1400 NW Irving St. #431
Portland OR 97209

Sent from my iPad

On Dec 20, 2011, at 8:51 PM, Adam Tischler <[email protected]> wrote:

> Dudes, I need your addresses so you can see how big my kids are now, on a 
> card, and think to yourself - "Holy crap, if that's how big they are, then 
> imagine the size of Tischler!"
> 
> You're correct, my kids are bigger and I'm enormous, like a bald Sasquatch 
> roaming the Northlands.

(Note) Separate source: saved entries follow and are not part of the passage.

DFT results

* β-NbPt₃, substitutional Ag impurity at the Nb site (site 2 of 2), 1 out of 8: GAM density of states within about 0.4 eV of the Fermi level 0.657 states/eV per atom
* barium strontium silicide BaSrSi (Pnma): PBEsol volume 34.7 Å³ per atom
* LaYBi intermetallic (I4/mmm), (001)-oriented surface, 8.9 Å thick film: vdW-DF-cx work function 2.38 eV
* Sr₅Ag₂In intermetallic (Fmmm), neutral In-on-Ag antisite (site 2 of 2), 32 atoms per supercell: vdW-DF3-opt2 (remark: doubtful: a label or description may not fit the structure that was computed) density of states within about 0.4 eV of the Fermi level 0.846 states/eV per atom
* PH4I (P4/nmm), Mo substituting for P, 1 in 8: revTPSS net spin moment of the cell 1 μB, largest spin moment on one atom 0.917 μB
* Nb₂Co₂In intermetallic (P4/mbm), (100)-oriented surface, 14.0 Å thick film: r2SCAN mean distance to the nearest neighbour 2.519 Å, distance between the film's outermost nuclei 12.40 Å, shortest distance between two atoms 2.393 Å
* dihafnium silicide (Hf₂Si) (I4/mcm), substitutional Be impurity at the Si site, 1 out of 8: optB86b-vdW density of states within about 0.4 eV of the Fermi level 0.640 states/eV per atom
* Ba3WO6 (P21/c), N substituting for O (site 1 of 3), 8.33% N: HSE06 calculated widest gap near the Fermi level 2.483 eV, calculated gap between filled and empty levels 2.483 eV, net spin moment of the cell 1 μB, largest spin moment on one atom 0.680 μB
* CaPtZn3 (Cmcm): SOGGA calculated band gap 0.00 eV
* ordered CdS₀.₂₅Se₀.₇₅ (C2/m), (010)-oriented surface, 3.9 Å thick film: HSE06 (remark: doubtful: it includes the strain energy of another functional's geometry) surface energy 0.33 J/m²
* lanthanum iridium antimonide LaIrSb (P-62m): r2SCAN lowest optical phonon at the zone centre (negative if imaginary) 43.21 cm⁻¹
* Sc₈C₃O (R-3m), substitutional Ta impurity at the Sc site (next to 3 C), 1 out of 16: PET-OMAD-S (machine-learned potential) substitution energy -0.26 eV
* TiSnSe4 (C2/m), sheet, 1 layer: r²SCAN+D3(BJ) (remark: doubtful: it includes the strain energy of another functional's geometry) energy of formation -0.71 eV per atom
* SrMgAg intermetallic (P4/nmm), (100)-oriented surface, 6.8 Å thick film: r2SCAN density of states within about 0.2 eV of the Fermi level 0.651 states/eV per atom
* hafnium chromium silicide Hf₂Cr₃Si (P6₃/mmc), substitutional Ge impurity at the Si site, doped with 16.7% germanium: MS0 density of states within about 0.4 eV of the Fermi level 0.852 states/eV per atom
* CaRh2GaGe (P4/nmm), (100) surface, 6.2 Å film: PBEsol density of states within about 0.2 eV of the Fermi level 0.452 states/eV per atom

[DFT (r2SCAN)] ScTaN2 (P63/mmc), (11-20) surface, 7.6 Å film: mean distance to the nearest neighbour = 2.097 Å, distance between the film's outermost nuclei = 6.243 Å, shortest distance between two atoms = 1.959 Å
[EAM (force field)] intermetallic Ti2MoAl8Ni (P3m1): elastic constant C44 = 25.65 GPa, highest zone-centre vibration of the computed cell = 417.0 cm⁻¹, Poisson's ratio (Hill average) = 0.332, longitudinal speed of sound in a polycrystal = 5.288 km/s, transverse speed of sound in a polycrystal = 2.653 km/s, elastic Debye temperature = 347.9 K
[r2SCAN-L] CaCu2As2 (calcium copper arsenide) (P4/nmm), (100) surface plane, 8.2 Å film: density of states within about 0.2 eV of the Fermi level = 0.525 states/eV per atom
[DFT (r2SCAN)] Sn2Si5Ge7 (P1), neutral Ge-on-Si antisite defect (GeSi) (site 1 of 5), 28-atom cell: mean outward shift of the defect site's first shell of neighbours = 0.041 Å, largest shift of a host atom = 0.044 Å
[DFT (r2SCAN)] GaNbO4 (gallium niobium oxide) (Pnc2), (010) surface plane, 4.7 Å film: surface energy = 1.14 J/m2
[sX-LDA] Hf2SnS4Se2 (Cm): calculated band gap = 1.08 eV
[DFT (LDA)] SnGe4Se3Te2 (Cm), neutral Sn-on-Te antisite defect (SnTe) (3-fold site), 30-atom cell, from the pure elements (remark: doubtful: it includes the strain energy of another functional's geometry): formation energy = 1.31 eV
[r2SCAN+SOC] Sc4Pt2AuAg (R-3m), neutral Pt-on-Au antisite, 32-atom cell, from the pure elements (remark: doubtful: it includes the strain energy of another functional's geometry): formation energy = -0.85 eV
[hybrid DFT (HSE06)] Ti5FeN6 (titanium iron nitride) (C2/m), (010) surface plane, 13.4 Å film (remark: not the ground state): work function = 3.25 eV
[DFT (r2SCAN)] SrSiO3 (Pm-3m), Au substituting for Si, 1 in 8: net spin moment of the cell = 1 μB, largest spin moment on one atom = 0.547 μB
[DFT (PBEsol)] intermetallic Zr8Cu (I4/mmm), (001) surface plane, 8.4 Å film: calculated band gap = 0.00 eV
[rev-vdW-DF2] LaOs2B2 (Fddd): density of states within about 0.4 eV of the Fermi level = 0.458 states/eV per atom
[HISS] intermetallic Mg3Au2In (Pmc21), Pb substitutional on In (PbIn), 1 in 4: density of states within about 0.4 eV of the Fermi level = 0.235 states/eV per atom
[DFT (r2SCAN)] La3CoGa3Ge2 (lanthanum cobalt gallium germanide) (P31m), neutral Ga self-interstitial (Ga_i), 27-atom cell: density of states within about 0.4 eV of the Fermi level = 0.421 states/eV per atom, spin polarisation near the Fermi level = -2.17 %, net spin moment of the cell = 2.722 μB, largest spin moment on one atom = 1.105 μB
[vdW-DF3-opt2] Ba3In2O5Se (P4/mmm), neutral Cu interstitial (Cu_i), 33-atom cell, from the pure elements (remark: doubtful: it includes the strain energy of another functional's geometry): formation energy = 2.17 eV
[DFT (PBEsol)] CsBeBr3 (cesium beryllium bromide) (Cmc21), Te substitutional on Br (TeBr) (next to 2 Be), 1 in 18: calculated widest gap near the Fermi level = 3.059 eV, calculated gap between filled and empty levels = 0.714 eV
[DFT (r2SCAN)] intermetallic RuAl12 (Im-3): lattice constant a = 7.464 Å
[hybrid DFT (HSE06)] In2AlPSb2 (I-4m2): volume = 29.8 Å³/atom
[DFT (r2SCAN)] intermetallic Ca2AgAl7 (P4mm), Mg substitutional on Ag (MgAg), 1 in 4: density of states within about 0.4 eV of the Fermi level = 0.232 states/eV per atom
[DFT (r2SCAN)] intermetallic Rh6CuAl5 (C2/m), neutral Rh-on-Al antisite defect (RhAl) (site 1 of 3), 36-atom cell: mean outward shift of the defect site's first shell of neighbours = 0.044 Å, largest shift of a host atom = 0.051 Å
[DFT (r2SCAN)] Cs2SrMnBr6 (cesium strontium manganese bromide) (P-3m1): largest spin moment on one atom = 4.620 μB
[PET-OMat-S (machine-learned potential)] V5Mo2 (C2/m) (remark: without LO-TO splitting): highest zone-center phonon = 264 cm-1
[DFT (r2SCAN)] intermetallic Mo4Al3 (I4/mmm), Pb substitutional on Al (PbAl) (next to 8 Al and 6 Mo), 1 in 15: substitution energy = 2.06 eV
[hybrid DFT (HSE06)] intermetallic Mo3Pt2Cu3 (P-4m2), neutral Cu vacancy (VCu) (next to 4 Cu, 4 Mo and 4 Pt), 32-atom cell: density of states within about 0.4 eV of the Fermi level = 0.460 states/eV per atom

It's a good thing I moved to a bigger city because I 
> need the terrain to sustain my size... or perhaps I'm like a goldfish and 
> only got this big because I moved to bigger terrain.
> 
> It's God's Country up here, nothin' but salmon and orcas as far as the eye 
> can see and at night, if you listen closely, you can hear the wolves savaging 
> local cattle.
> 
> Please send me your address, I swear to god I'll write it down in permanent 
> marker this time if dudes promise not to move.
> 
> Also, if The Dudes pick up a chick I would really encourage you to consider 
> changing your name to The Aristocrats!. That is the best idea I've ever had 
> that wasn't implemented.
> 
> Have a wonderful holiday and please, all I want for Hanukah is your address. 
> You've got 7 nights left to comply.